Section 21 Single Continuous Variable: Q-Q Plot
21.1 Q-Q plot
- Q-Q (quantile-quantile) plot is a probability plot, which is a graphical method for comparing two probability distributions by plotting their quantiles against each other.
- A common use to compare the data from the observed distribution against the expected theoretical distribution.
21.2 package base
data(iris)
qqnorm(y=iris$Sepal.Length,
main='Normal QQ of Sepal Length',
xlab='Theoretical Quantiles',
ylab='Sepal Length (cm)',
col='blue')
qqline(y=iris$Sepal.Length, lty=1, lwd=2, col='red')
21.3 package ggplot2
# QQ plot with QQ line
y <- iris$Sepal.Length
qy <- quantile(y, probs=c(0.25, 0.75), na.rm=TRUE)

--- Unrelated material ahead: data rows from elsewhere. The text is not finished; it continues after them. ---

These calculated values have been blurred a little, so none is exact

Formula  Case  Functional  Ε(0/-2) above the valence band maximum [eV]
polar orthorhombic HfO2  nearest-neighbour configuration of F occupying one O site and one La atom in place of a host Hf atom  approximate HSE06  5.48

Every entry in this file is a machine-learned estimate of what the listed functional would return, not a calculated or measured result. Some random noise has been added.

The surrogate r2SCAN data give the segregation energy (minimum dopant energy over interface sites minus its energy within the semiconductor) for an interstitial Nb atom at the Zr5Ge3/Si(111) interface (remark: an idealized interface) as -2.8 eV.
When a layer of In(101) on a substrate of C49-type ZrSi2(001) with 5.5 atoms of B per square nanometre sandwiched between them (remark: not checked against measurements) is treated with surrogate r2SCAN, the relaxed work of separation is 0.7 J/m².
When Si containing one Ti atom in an interstitial position and a single Al atom replacing Si as nearest neighbours is treated with surrogate HSE06, the defect binding energy (pair and separate parts all uncharged, positive means bound) is 1.5 eV.
Result for the Sc_i defect in the first coordination shell of Li at an interstitial site in zinc-blende GaAs (remark: all defects neutral), surrogate HSE06 level, pair binding energy: about 0.4 eV.
For silicon containing an extra Ta atom between lattice sites and the Re_Si substitutional defect as nearest neighbours, the pair dissociation energy (energy needed to split the neutral pair into isolated neutral defects) at the surrogate HSE06 level of theory is 2.44 eV.
For Ag(111) on tetragonal zirconia-type ZrO2(001) with F at 9.3 atoms per nm² between them (remark: not checked against measurements), the relaxed film-substrate work of separation at the surrogate r2SCAN level of theory is about 1.2 J/m2.
For one C atom in place of a host Si atom at an interface site in the CaGe2 (CaSi2 type)/Si(111) stack (remark: an idealized interface), we find the surrogate r2SCAN energy of segregation (dopant at the optimal interface site minus dopant in the semiconductor) to be 0.24 eV.
Surrogate r2SCAN predicts the segregation energy (energy change on moving the dopant from inside the semiconductor to its most stable interface site) for an extra C atom between lattice sites placed at the ScSi-on-Si(111) interface (remark: an idealized interface) to be -3.1 eV.
Turning to CrGe (FeSi type) on Si(111) with Sb on the Si sublattice at the interface (remark: an idealized interface), the surrogate r2SCAN dopant segregation energy (best interface site relative to the semiconductor interior, negative if the interface is preferred) amounts to -1.0 eV.
The value we adopt for the surrogate r2SCAN+rVV10 relaxed work of separation (impurity left on the energetically preferred surface) of TiN(001) on Ti-ended 312 MAX-type Ti3SiC2(0001) with 6.2 atoms of C per square nanometre where the two meet (remark: this method has passed no lab check, and failed one on pairs that react) is 2.31 J/m².
Q: What is the surrogate HSE06 defect-pair binding energy (all species neutral, positive for attraction) for the nearest-neighbour pair of interstitial S and the Te_O substitutional defect in crystalline InGaZnO4, with Ga and Zn ordered in rows? A: -0.09 eV.
Turning to the 1NN complex of Be substituting for Al with substitutional Bi on the O site in LaAlO3, the surrogate HSE06 pair binding strength (energy by which the neutral pair lies below its separate neutral constituents) amounts to 2.8 eV.
Result for Mg substituting for Ge at the boundary between Ge(110) and a film of NbIr3 (relaxed from COD 1538111) (remark: an idealized interface), surrogate r2SCAN level, segregation energy per atom (most stable interface position minus a position inside the semiconductor): -2.7 eV.
Going by surrogate HSE06, the defect-defect binding energy for a pair of adjacent defects in BeO (P63mc) comprising the Hf_i defect and one Ru atom in an interstitial position (remark: all defects neutral) should be about 0.7 eV.

Surrogate-model predictions

wurtzite-derived Mg₂PN₃(100) with a bcc Nb(100) overlayer; ML-r2SCAN+rVV10 (remark: this method failed a lab check: work of separation); work per unit area to separate the interface into two free surfaces 1.87 J/m2
Mo(110) on LaInO3(100) (orthorhombic perovskite structure); ML-r2SCAN+rVV10 (remark: this method failed a lab check: a work of adhesion's change between two substrates); reversible work per unit area to separate the interface into two free surfaces 2.53 J/m2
Surrogate-model predictions

crystal, theory, remark, work of separation per unit area [J/m^2]
Fm-3m AgCl(100)/R-3m KSmS2(10-11) junction, ML-r²SCAN+rVV10, -, 0.7
P4/mbm V3B2(100)/Pnma GeSe(100) junction, ML-r²SCAN+rVV10, this method failed a lab check: work of separation, 3.3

We used a machine-learned model to estimate what the named method would give for every value below; these are not calculations or measurements. Some random noise has been added.

If estimated hybrid DFT (HSE06) is used for the W–Na complex (Wᵢ–Naᵢ) in zinc telluride (ZnTe), the resulting complex binding energy (positive = bound) for neutral defects is about 1.1 eV.
Estimated hybrid DFT (HSE06) predicts the binding energy (drop in energy from two distant neutral defects to one neutral pair) for an extra boron atom on the monolayer directly beside substitutional copper on the Mo site in 1L-MoSe<sub>2</sub> to be 3.06 eV.
If estimated hybrid DFT (HSE06) is used for a vacancy of Si next to interstitial Pt in HfSiO4 (I41/amd), the resulting binding energy (positive if they attract) (between neutral defects) is about 9.55 eV.
Our estimated hybrid DFT (HSE06) estimate of the neutral-state binding energy for a pair of adjacent defects in 1L-WS<sub>2</sub> comprising hafnium substituting for W and one germanium atom in place of a host W atom is 0.60 eV.
If estimated DFT (r2SCAN) is used for the Ti_i defect at the plane of contact between Ta<sub>3</sub>Sn and Si(110) (remark: an idealized interface), the resulting segregation energy (best interface site versus semiconductor bulk, negative values favour pile-up) is -2.52 eV.
Entry for the Al(001)-on-LiF(001) (rock salt structure) interface carrying a sheet density of 1.3e15 carbon atoms per cm² (remark: not checked against measurements): estimated DFT (r2SCAN) interfacial work of separation (both surfaces relaxed, impurity retained by the one that binds it more strongly) = 0.1 J m⁻².
The work of separation (relaxed separated slabs minus the joined interface, per unit area, with the impurity on its preferred side) that estimated r2SCAN+rVV10 assigns to Cu(111) on Pd<sub>2</sub>Si(0001) (Fe2P structure) with 9.7 atoms/nm² of boron where the two meet (remark: this method has passed no lab check, and failed one on pairs that react) is about 3.1 J m⁻².
Evaluating the attachment energy (one extra neutral interstitial joining a neutral cluster, positive if bound) for an extra cobalt atom between lattice sites added to a vacant site bordered by four Sn in substitutional positions in silicon with estimated hybrid DFT (HSE06) gives 1.78 eV.
The estimated hybrid DFT (HSE06) result for the defect-pair binding energy (all species neutral, positive for attraction) of 1L-MoTe<sub>2</sub> containing indium on the Te sublattice and a single Mo vacancy as nearest neighbours is 1.8 eV.
The estimated hybrid DFT (HSE06) result for the binding energy for neutral pair from neutral constituents (positive means attraction) of the S–Zr complex (S_O–Zr_i) in hafnia (#29) is 0.6 eV.
Modelling the Li-Pt pair (Li_i–Pt_i) in diamond-cubic germanium with estimated hybrid DFT (HSE06), one finds that the binding energy of the complex for neutral pair from neutral constituents (isolated defects minus complex) is 0.8 eV.
What does estimated DFT (r2SCAN) give for the segregation energy (best interface site versus semiconductor bulk, negative values favour pile-up) of interstitial nickel placed at the NiGe-on-Ge(111) interface (remark: an idealized interface)? about -1.3 eV.

Calculated results with some random noise added

According to approximate HSE06, the 1NN complex of Ti on the Hf sublattice with a single O vacancy in hafnon (HfSiO4) (remark: some electrons of Ti_Hf–v_O(-3) may be the host's own) has a binding energy (positive if they attract) (Ti_Hf(-1) + v_O(-2) → Ti_Hf–v_O(-3)) of -0.12 eV. At the approximate HSE06 level, a nearest-neighbor pair of La at a Hf site and Ga at a Hf site in Hf0.5Zr0.5O2 in hafnia's polar orthorhombic form, with Hf and Zr in alternate (001) planes (remark: the host may rearrange around Ga_Hf–La_Hf(0)) shows a binding energy for all-neutral constituents of 1.29 eV. At the approximate HSE06 level, As at a site normally held by Si in the first coordination shell of the H_i defect in zinc-blende SiGe (space group F-43m) (an ordered alloy) (remark: As_Si–H_i(0) can rearrange into a lower defect; As_Si–H_i can rearrange into a lower defect) shows a binding energy (positive if they attract) (As_Si(+1) + H_i(-1) → As_Si–H_i(0)) of 0.49 eV. According to approximate HSE06, the C_O-C_O pair in monoclinic ZrO2 (space group P21/c) (remark: C_O–C_O(+8) has rearranged away from the named sites; C_O–C_O(+8) may not be converged; the host may rearrange around C_O(+4); a level of C_O–C_O may be missing) has a pair binding energy at total charge +8 of -1.13 eV. According to approximate HSE06, a single Hf atom replacing Y next to one F atom in place of a host O atom in cubic Y2O3 has a binding energy (positive if they attract) (F_O(-1) + Hf_Y(+1) → F_O–Hf_Y(0)) of 0.48 eV. According to approximate HSE06, P on C's site next to Sn on C's site in diamond (remark: P_C–Sn_C(-1) may not be converged) has an association energy for P_C(0) + Sn_C(0) + e⁻ → P_C–Sn_C(-1) of -0.69 eV. At the approximate HSE06 level, C on N's site next to Hf on Si's site in beta-Si3N4 (space group P63/m) shows a charge-conserving binding energy for C_N(-1) + Hf_Si(0) → C_N–Hf_Si(-1) of -0.53 eV. According to approximate HSE06, the H_i-H_i complex in bulk 2H-MoS2 has a binding energy with the Fermi level at the valence band's top of 0.52 eV. According to approximate HSE06, the S_O-Si_Zn complex in wurtzite ZnO has a reaction energy gain for S_O(0) + Si_Zn(+2) → S_O–Si_Zn(+2) of -0.69 eV. At the approximate HSE06 level, interstitial O and the Al-on-Si substitution on neighbouring sites in 4H-SiC (space group P63mc) shows a binding energy for all-neutral constituents of 1.45 eV. At the approximate HSE06 level, substitutional La on the Al sublattice beside F replacing an O atom in α-Al2O3 shows a complex binding energy for total charge +2 of 0.56 eV. According to approximate HSE06, a nearest-neighbor pair of a vacancy on the oxygen site and niobium at a titanium site in rutile TiO2 (remark: sensitive to the host's soft mode) has a binding energy with pair and constituents neutral of -0.17 eV.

Machine-learning estimates, not calculations

[ML-HSE06] HfO2 (Pca21), nearest-neighbour configuration of B at a site normally held by Hf and N occupying one O site: energy released by the reaction B_Hf(-1) + N_O(-1) → B_Hf–N_O(-2) = 0.18 eV
[ML-estimated HSE06] 4H-SiC (P63mc), In on Si's site next to interstitial Li: binding energy at E_F = the conduction band's bottom = 0.7 eV
[ML-predicted HSE06] β-Ga2O3, interstitial Be immediately neighbouring the Na interstitial: binding energy (positive if they attract) (Be_i(0) + Na_i(+1) → Be_i–Na_i(+1)) = 0.26 eV
[ML-estimated HSE06] HfZrO4 (Pc), C_Hf-In_Hf pair, an ordered alloy: binding energy of the complex formed via C_Hf(-2) + In_Hf(-1) → C_Hf–In_Hf(-3) = 0.08 eV
[estimated HSE06] theta-Al2O3, F_O-Cr_i complex: binding energy (positive if they attract) (between neutral defects) = 1.34 eV
[ML-HSE06] silicon, complex of a zinc atom occupying a silicon site and a potassium interstitial: association energy for Zn_Si(-2) + K_i(+1) → Zn_Si–K_i(-1) = 1.08 eV
[surrogate HSE06] wurtzite AlN, N vacancy next to a Ni atom at an interstitial site: fixed-charge binding energy (q = -2) = 2.19 eV
[estimated HSE06] monoclinic ZrO2, P on Zr's site next to W on Zr's site: binding energy (positive if they attract) (between neutral defects) = 0.4 eV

Estimated by a model fitted to DFT

Within estimated HSE06, a sodium atom at an interstitial site beside a potassium atom at an interstitial site in 4H-SiC (remark: shallow levels aren't counted) is found to have a transition level above valence band (+2/0) of 3.01 eV.
Within ML-r2SCAN, Ti migration by the interstitial mechanism in HfO2 in P21/c (monoclinic, charge +1) is found to have a long-range migration barrier of 2.79 eV.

Surrogate-model predictions

## monoclinic HfO2, Nb_Hf-Co_i complex
ML-predicted HSE06 results
remark: shallow levels aren't counted
transition level above valence band (-2/-3): 5.69 eV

Surrogate-model predictions

Within ML-predicted r²SCAN+rVV10, fcc Au(100) on a hexagonal K$_3$Bi(10$\bar{1}$0) substrate (remark: this method failed a lab check: work of separation) is found to have a work of separation of 1.1 J/m².

Within ML-predicted r²SCAN+rVV10, R-3m PtTe(0001) on P63/mmc Ti(10-11) is found to have a work of separation of 2.5 J/m².

tetragonal ZrAl$_3$(001) on a rhombohedral LaCuO$_2$(01$\bar{1}$2) substrate was studied in ML-predicted r²SCAN+rVV10 (remark: this method failed a lab check: work of separation), where its work of separation equals 1.4 J/m².

Within ML-predicted r²SCAN+rVV10, Ag(001) on V2C(111) (ζ-Fe2N structure) (remark: this method has passed no lab check, and failed one on pairs that react) is found to have a work of separation of 2.5 J/m².

Cmcm NiB(010) on Pn-3m Cu2O(110) was studied in ML-predicted r²SCAN+rVV10 (remark: this method failed a lab check: work of separation), where its work of separation equals 2 J/m².

Fm-3m HoTe(100) on C2/m Ni3Sn4(001) was studied in ML-predicted r²SCAN+rVV10, where its work of separation equals 1.5 J/m².

Within ML-predicted r²SCAN+rVV10, Mg(0001) on La2SiO5(−101) (X1 oxyorthosilicate structure) (remark: this method failed a lab check: a work of adhesion's change between two substrates) is found to have a work of separation of 0.8 J/m².

Within ML-predicted r²SCAN+rVV10, rhombohedral AgScO$_2$(01$\bar{1}$2) on an orthorhombic LaAsTe(101) substrate is found to have a work of separation of 0.9 J/m².

Within ML-predicted r²SCAN+rVV10, Na(110) bonded to β-gallia-type Al$_2$O$_3$(100) (remark: this method failed a lab check: a work of adhesion's change between two substrates) is found to have a work of separation of 0.4 J/m².

Within ML-predicted r²SCAN+rVV10, hexagonal SrP(10$\bar{1}$0) on a cubic SrF$_2$(110) substrate is found to have a work of separation of 0.9 J/m².

Pm-3n W(111) on P63mc InN(0001)B was studied in ML-predicted r²SCAN+rVV10 (remark: this method failed a lab check: work of separation), where its work of separation equals 4.8 J/m².

Within ML-predicted r²SCAN+rVV10, Zn(0001) bonded to KBr(110) (remark: this method failed a lab check: a work of adhesion's change between two substrates) is found to have a work of separation of 0.3 J/m².

Within ML-predicted r²SCAN+rVV10, tetragonal TiAlN$_2$(001) [rock salt (100)] on an orthorhombic LaOS(110) substrate (remark: this method failed a lab check: work of separation) is found to have a work of separation of 1.3 J/m².

spinel Co$_3$O$_4$(110) on a rhombohedral NaInS$_2$(10$\bar{1}$4) substrate was studied in ML-predicted r²SCAN+rVV10, where its work of separation equals 1.1 J/m².

Within ML-predicted r²SCAN+rVV10, tetragonal TiSb$_2$(112) on a cubic TaIr$_3$(111) substrate is found to have a work of separation of 3.2 J/m².

hexagonal Pd$_2$Si(10$\bar{1}$0) on a NaCl-type LuN(100) substrate was studied in ML-predicted r²SCAN+rVV10 (remark: this method failed a lab check: work of separation), where its work of separation equals 2.4 J/m².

Calculated results with some random noise added

4H-SiC, Al on the Si site next to a C vacancy
functional: approximate HSE06
location of ε(-1/-2) above the valence band edge: 2.79 eV

wurtzite BeO, F_O-V_Be pair
functional: approximate HSE06
transition level above valence band (+2/+1): 0.08 eV

bixbyite Sc2O3, Al on Sc's site next to N on O's site
functional: approximate HSE06
remark: Al_Sc–N_O(+5) can rearrange into a lower defect; the host may rearrange around Al_Sc–N_O(+5)
ε(+5/+4) − E_V: 0.64 eV

alpha-Al2O3 (R-3c), Si on Al's site
functional: approximate HSE06
remark: some electrons of Si_Al(-2) may be the host's own; some electrons of Si_Al(-3) may be the host's own
E(-2/-3) − E_VBM: 7.8 eV

monoclinic HfO2 (P21/c), Sc_Hf-H_i pair
functional: approximate HSE06
0/-2 charge-state transition energy above the VBM: 4.39 eV

hexagonal La2O3 (P-3m1), nearest-neighbour pair of Hf occupying one La site and a single Si atom replacing La
functional: approximate HSE06
remark: the host may rearrange around Hf_La–Si_La(0); Hf_La–Si_La(-2) has rearranged away from the named sites; the host may rearrange around Hf_La–Si_La(-2)
E(0/-2) − E_VBM: 4.86 eV

zinc-blende CdTe, complex of chlorine at a tellurium site and a vacant cadmium site
functional: approximate HSE06
ε(+1/-1) above the valence band maximum: -0.38 eV

HfZrO4 (Pc), vacancy left by a missing Hf atom adjacent to a vacancy left by a missing O atom, an ordered alloy
functional: approximate HSE06
remark: the host may rearrange around v_Hf–v_O(0)
E(0/-2) − E_VBM: 1.45 eV

diamond, Mg on C's site next to O on C's site
functional: approximate HSE06
0/-1 level, VBM-referenced: 1.89 eV

α-quartz SiO2 (P3221), P_Si-Sn_Si complex
functional: approximate HSE06
remark: the host may rearrange around P_Si–Sn_Si(-1)
energy of the 0/-1 transition above the valence band top: 5.26 eV

quartz-type GeO2, empty Ge lattice site and F on the O sublattice on neighbouring sites
functional: approximate HSE06
remark: F_O–v_Ge(-3) may not be converged; F_O–v_Ge can rearrange into a lower defect
ε(-1/-3) − E_V: 4.26 eV

rutile SnO2, aluminum in place of one tin atom next to nitrogen replacing an oxygen atom
functional: approximate HSE06
remark: Al_Sn–N_O(+3) has rearranged away from the named sites
thermodynamic +3/-1 level above the valence band: 1.75 eV

wurtzite GaN, nearest-neighbour pair of one Be atom in place of a host Ga atom and Mn occupying one Ga site
functional: approximate HSE06
thermodynamic -1/-2 level above the valence band: 2.14 eV

monoclinic Ga2O3, substitutional Ca on the Ga sublattice
functional: approximate HSE06
ε(0/-1) above the valence band maximum: 0.74 eV

bulk hexagonal BN, substitutional Al on the B site directly beside Be occupying one B site
functional: approximate HSE06
(0/-1) level measured from the valence band maximum: 0.8 eV

zinc-blende GaP, N on the P sublattice paired with the N_P substitutional defect at nearest-neighbour distance
functional: approximate HSE06
remark: at or just beyond a band edge in HSE06
(-1/-2) level measured from the valence band maximum: 2.21 eV

monoclinic ZrO2 (P21/c), nearest-neighbour configuration of a vacancy on the O sublattice and Hf substituting for Zr
functional: approximate HSE06
location of ε(+1/0) above the valence band edge: 4.03 eV

silicon, Ga on the Si sublattice adjacent to a single Al atom replacing Si
functional: approximate HSE06
-1/-2 ionization level above the VBM: 1.03 eV

MgO (Fm-3m), empty Mg lattice site directly beside substitutional N on the O site
functional: approximate HSE06
remark: N_O–v_Mg can rearrange into a lower defect
-1/-2 level, VBM-referenced: 2.14 eV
Machine-learning estimates, not calculations

| compound | symmetry | case | method | result |
|---|---|---|---|---|
| monoclinic HfO2 | P21/c | Ca on Hf's site next to Mn on Hf's site | estimated HSE06 | binding energy of the 0 complex 0.83 eV |
| β-Si3N4 | - | Cr_i-Fe_i complex | estimated HSE06 | binding energy for all-neutral constituents 1.14 eV |
| diamond cubic Si | - | interstitial Mn next to interstitial Na | ML-predicted HSE06 | binding energy (positive if they attract) (Mn_i(+1) + Na_i(+1) → Mn_i–Na_i(+2)) -0.05 eV |
| rutile GeO2 | P42/mnm | Be occupying one Ge site immediately neighbouring substitutional Fe on the Ge site | ML-predicted HSE06 | neutral binding energy 1.11 eV |
| zinc-blende GaAs | - | O at a site normally held by As next to one Li atom in place of a host Ga atom | ML-predicted HSE06 | binding energy, neutral complex from neutral partners 2.47 eV |
| 4H-SiC | - | F occupying one C site as a nearest neighbour of the B-on-Si substitution | ML-predicted HSE06 | fixed-charge binding energy (q = 0) 1.64 eV |
| sapphire (Al2O3) | - | complex of an extra H atom between lattice sites and the Ta_Al substitutional defect at nearest-neighbour separation | ML-HSE06 | binding energy (positive if they attract) (Ta_Al(+2) + H_i(+1) → Ta_Al–H_i(+3)) -0.72 eV |
| alpha-GaN | - | K substituting for Ga paired with one Be atom in place of a host Ga atom at nearest-neighbour distance | ML-predicted HSE06 | fixed-charge binding energy (q = -1) 1.04 eV |
| wurtzite ZnO | - | Ca on Zn's site next to P on Zn's site | surrogate HSE06 | binding energy for all-neutral constituents 0.31 eV |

Surrogate-model predictions

The gold-potassium pair (Au(C)–K(Si)) in 3C-SiC was studied in estimated HSE06 hybrid DFT, where its pair binding energy for neutral defects (positive if bound) equals 3.37 eV.
Within estimated HSE06 hybrid DFT, the sodium-lithium pair (Na(Hf)–Li(i)) in baddeleyite-type HfO2 (remark: shallow levels aren't counted) is found to have a trap depth E_c − E_t (0/+) of 5.13 eV.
Estimates for ideal, clean interfaces

ML-r2SCAN+rVV10 gives V3B4(112) [Immm]/Ti3SiC2(0001) [P63/mmc] a work of separation per unit area of 5.1 J/m2.

ML-r2SCAN+rVV10 predicts that P63/mmc Zr(0001) on P4/mbm Ta3B2(110) has a work of separation per unit area of 5.28 J/m2.

ML-r2SCAN+rVV10 predicts that F-43m BP(111)B on R-3m YOF(0001) has a work of separation per unit area of 0.36 J/m2.

ML-r2SCAN+rVV10 predicts that HfB2(10-11) [P6/mmm]/ThSe2(100) [Pnma] (remark: this method failed a lab check: work of separation) has a work of separation per unit area of 1.14 J/m2.

ML-r2SCAN+rVV10 predicts that Al(111) [Fm-3m]/AuZn(111) [Pm-3m] has a work of separation per unit area of 2.24 J/m2.

ML-r2SCAN+rVV10 gives P42/mnm IrO2(100) on P63/mmc GaS(0001) (remark: this method failed a lab check: work of separation) a work of separation per unit area of 0.38 J/m2.

ML-r2SCAN+rVV10 predicts that MnGa(001) [P4/mmm]/Li2CeP2(0001) [P-3m1] (remark: this method failed a lab check: work of separation) has a work of separation per unit area of 1.67 J/m2.

ML-r2SCAN+rVV10 gives CoGe2(110) [Cmce]/GaSb(110) [F-43m] (remark: this method failed a lab check: work of separation) a work of separation per unit area of 1.4 J/m2.

ML-r2SCAN+rVV10 predicts that CuAu(101) [P4/mmm]/Tm(0001) [P63/mmc] has a work of separation per unit area of 3.5 J/m2.

ML-r2SCAN+rVV10 predicts that NbRh3(111) [Pm-3m]/SrTiO3(100) [Pm-3m] (remark: this method failed a lab check: work of separation) has a work of separation per unit area of 1.95 J/m2.

ML-r2SCAN+rVV10 gives the interface between Ag(111) and Sn-ended Zr2SnC(0001) (remark: this method has passed no lab check, and failed one on pairs that react) an interface separation energy of 1.97 J/m2.

ML-r2SCAN+rVV10 predicts that BaSnF6(11-20) [R-3]/RbSmS2(0001) [R-3m] has a work of separation per unit area of 0.29 J/m2.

Machine-learning estimates, not calculations

Q: What does surrogate HSE06 give for Al on Hf's site next to Mn on Hf's site in monoclinic HfO2 (P21/c)?
A: The pairing energy for EF = Ev + Eg/2 (positive = bound) is 0.06 eV.

Task: estimate the surrogate HSE06 result for the (C_O + V_O) complex in cubic Sc2O3 (remark: shallow levels aren't counted).
Answer: (3+/2+) level relative to the valence band maximum 2.59 eV

Task: estimate the surrogate HSE06 result for Mo on Zr's site next to interstitial Cr in monoclinic ZrO2 (P21/c).
Answer: pairing energy for Fermi level at the host's own trapped hole's level (positive = bound) -1.02 eV

Task: estimate the ML-estimated r²SCAN result for Mn migration by the interstitial mechanism in Si2N2O (Cmc21) (orthorhombic, charge +2).
Answer: migration barrier 0.4 eV

Task: estimate the estimated HSE06 result for the (Ge_Al + Re_Al) complex in AlN (remark: shallow levels aren't counted).
Answer: (0/-) level relative to the valence band maximum 4.73 eV

Q: What does estimated HSE06 give for the (Be_i + Na_i) complex in MgO (remark: shallow levels aren't counted)?
A: The (3+/+) level relative to the valence band maximum is 4.87 eV.

Task: estimate the surrogate HSE06 result for the (Co_Ge + N_i) complex in Ge.
Answer: pairing energy for (Co_Ge–N_i)⁰ from Co_Ge⁰ + N_i⁰ (positive = bound) 1.12 eV

Task: estimate the surrogate HSE06 result for B on La's site next to interstitial F in rhombohedral LaAlO3 (R-3c) (remark: shallow levels aren't counted).
Answer: (-/3-) level relative to the valence band maximum 4.64 eV

Q: What does surrogate HSE06 give for the (N_O + Fe_i) complex in low quartz (SiO2) (remark: shallow levels aren't counted)?
A: The (0/-) level's depth below the conduction band minimum is 1.77 eV.

Task: estimate the ML-predicted HSE06 result for the (Y_Ga + Ga_i) complex in GaN (remark: shallow levels aren't counted).
Answer: (3+/+) level relative to the valence band maximum 2.32 eV

Q: What does estimated HSE06 give for the (Si_Ga + Y_Ga) complex in monoclinic Ga2O3?
A: The pairing energy for (Si_Ga–Y_Ga)⁺ from Si_Ga⁺ + Y_Ga⁰ (positive = bound) is 0.1 eV.

Task: estimate the surrogate HSE06 result for the (Bi_Si + Co_i) complex in 4H-SiC.
Answer: pairing energy for (Bi_Si–Co_i)⁰ from Bi_Si⁻ + Co_i⁺ (positive = bound) 0.99 eV

Q: What does ML-estimated HSE06 give for N on C's site next to interstitial Cr in C (Fd-3m) (remark: shallow levels aren't counted)?
A: The (+/0) level relative to the valence band maximum is 3.59 eV.

Q: What does surrogate HSE06 give for the (C_i + F_i) complex in GaP?
A: The pairing energy for (C_i–F_i)⁰ from C_i⁺ + F_i⁻ (positive = bound) is 1.39 eV.

Q: What does estimated HSE06 give for the (O_N + S_N) complex in beta-Si3N4 (remark: shallow levels aren't counted)?
A: The (2+/0) level's depth below the conduction band minimum is 2.72 eV.

Task: estimate the surrogate r²SCAN result for migration of the I interstitial in tetragonal SrTiO3 (singly negative).
Answer: migration barrier 1.57 eV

qx <- qnorm(p=c(0.25, 0.75))
slope <- unname(diff(qy)/diff(qx))
int <- unname(qy[1] - slope*qx[1])
g <- ggplot(data=iris, mapping=aes(sample=Sepal.Length))
g <- g + geom_qq(distribution = stats::qnorm, col='blue')
g <- g + geom_abline(slope=slope, intercept=int, colour='red', linetype=2, size=1.25)
g <- g + labs(title='QQ plot of Sepal Length',
subtitle='Based on Iris data',
x='Theoretical Quantile',
y='Sepal Length (cm)')
g + theme_bw()